Towards Efficient Neural Networks On-a-chip: Joint Hardware-Algorithm Approaches
This work addresses hardware efficiency challenges for AI chip implementation, though it appears incremental by building on existing crossbar architectures.
The paper tackled device variation and insufficient interconnections in crossbar hardware for AI algorithms by leveraging statistical redundancy in neural networks, achieving robust and efficient performance on datasets like MNIST and CIFAR-10.
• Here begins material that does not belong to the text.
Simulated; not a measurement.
{"formula": "K2AgZnCl5", "space_group": "Cmc2_1", "property": "band gap", "method": {"name": "HSE06, without phonons or spin–orbit coupling, but for the values that name the coupling", "program": "dft", "known_error": "In our tests on 80 compounds of Cu or Ag, HSE06 missed the measured gap by 0.35 eV on average, and was usually too narrow."}, "notes": ["Coordinates of k are in the reciprocal axes of the conventional cell."], "values": {"band_gap_eV": 3.99, "gap_type": "direct", "valence_top_at": "Γ", "conduction_bottom_at": "Γ", "least_direct_gap_eV": 3.99, "band_gap_with_spin_orbit_eV": 3.97}, "structure": {"cell": {"a": 3.961, "b": 18.058, "c": 12.556}, "sites": [["K", "4a", 0, 0.1317, 0], ["K", "4a", 0, 0.1249, 0.368], ["Ag", "4a", 0, 0.2273, 0.7131], ["Zn", "4a", 0, 0.4365, 0.1196], ["Cl", "4a", 0, 0.044, 0.713], ["Cl", "4a", 0, 0.2965, 0.3473], ["Cl", "4a", 0, 0.3164, 0.0612], ["Cl", "4a", 0, 0.3684, 0.6853], ["Cl", "4a", 0, 0.4974, 0.9631]], "relaxed_in": "r²SCAN+rVV10", "starting_structure": "a calculated one from the Alexandria database"}, "ground_state": {"method": "r²SCAN+rVV10", "program": "dft", "energy_above_hull_meV_per_atom": 30, "band_gap_eV": 2.93, "magnetic_order": "none"}, "notes_on_the_results": {"notes": ["The valence bands are as high at the zone-boundary point k = (0, 1, 0), to within 0.01 eV.", "The gap with spin–orbit coupling is HSE06's, less the 0.02 eV that the coupling takes from the gap in r²SCAN on this structure."]}, "run_times": {"this_property": ["HSE06 single point with band energies (18 atoms, 24 k-points, bands at 3 k-points): 76 s on 16 vCPUs (Intel Xeon).", "r²SCAN single point, 2 runs (18 atoms): 28 s (24 k-points) and 52 s (80 k-points) on 4 vCPUs (Intel Xeon).", "r²SCAN single point with band energies (18 atoms, 24 k-points, bands at 48 k-points): 15 s on 16 vCPUs (Intel Xeon).", "r²SCAN single point with band energies (18 atoms, 24 k-points, bands at 8 k-points): 45 s on 4 vCPUs (Intel Xeon).", "r²SCAN+SOC single point with band energies (18 atoms, 24 k-points, with a search for the band edges over many further k-points): 4.1 min on 16 vCPUs (Intel Xeon).", "Together these used 98 vCPU-minutes.", "Of these, the runs added for a study of the band edges with spin–orbit coupling (methods run: r²SCAN, r²SCAN+SOC) used 78 vCPU-minutes.", "A calculation may also rest on runs that weren't added for it."]}}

Machine learning algorithms have made significant advances in many applications. However, their hardware implementation on the state-of-the-art platforms still faces several challenges and are limited by various factors, such as memory volume, memory bandwidth and interconnection overhead. The adoption of the crossbar architecture with emerging memory technology partially solves the problem but induces process variation and other concerns. In this paper, we will present novel solutions to two fundamental issues in crossbar implementation of Artificial Intelligence (AI) algorithms: device variation and insufficient interconnections. These solutions are inspired by the statistical properties of algorithms themselves, especially the redundancy in neural network nodes and connections. By Random Sparse Adaptation and pruning the connections following the Small-World model, we demonstrate robust and efficient performance on representative datasets such as MNIST and CIFAR-10. Moreover, we present Continuous Growth and Pruning algorithm for future learning and adaptation on hardware.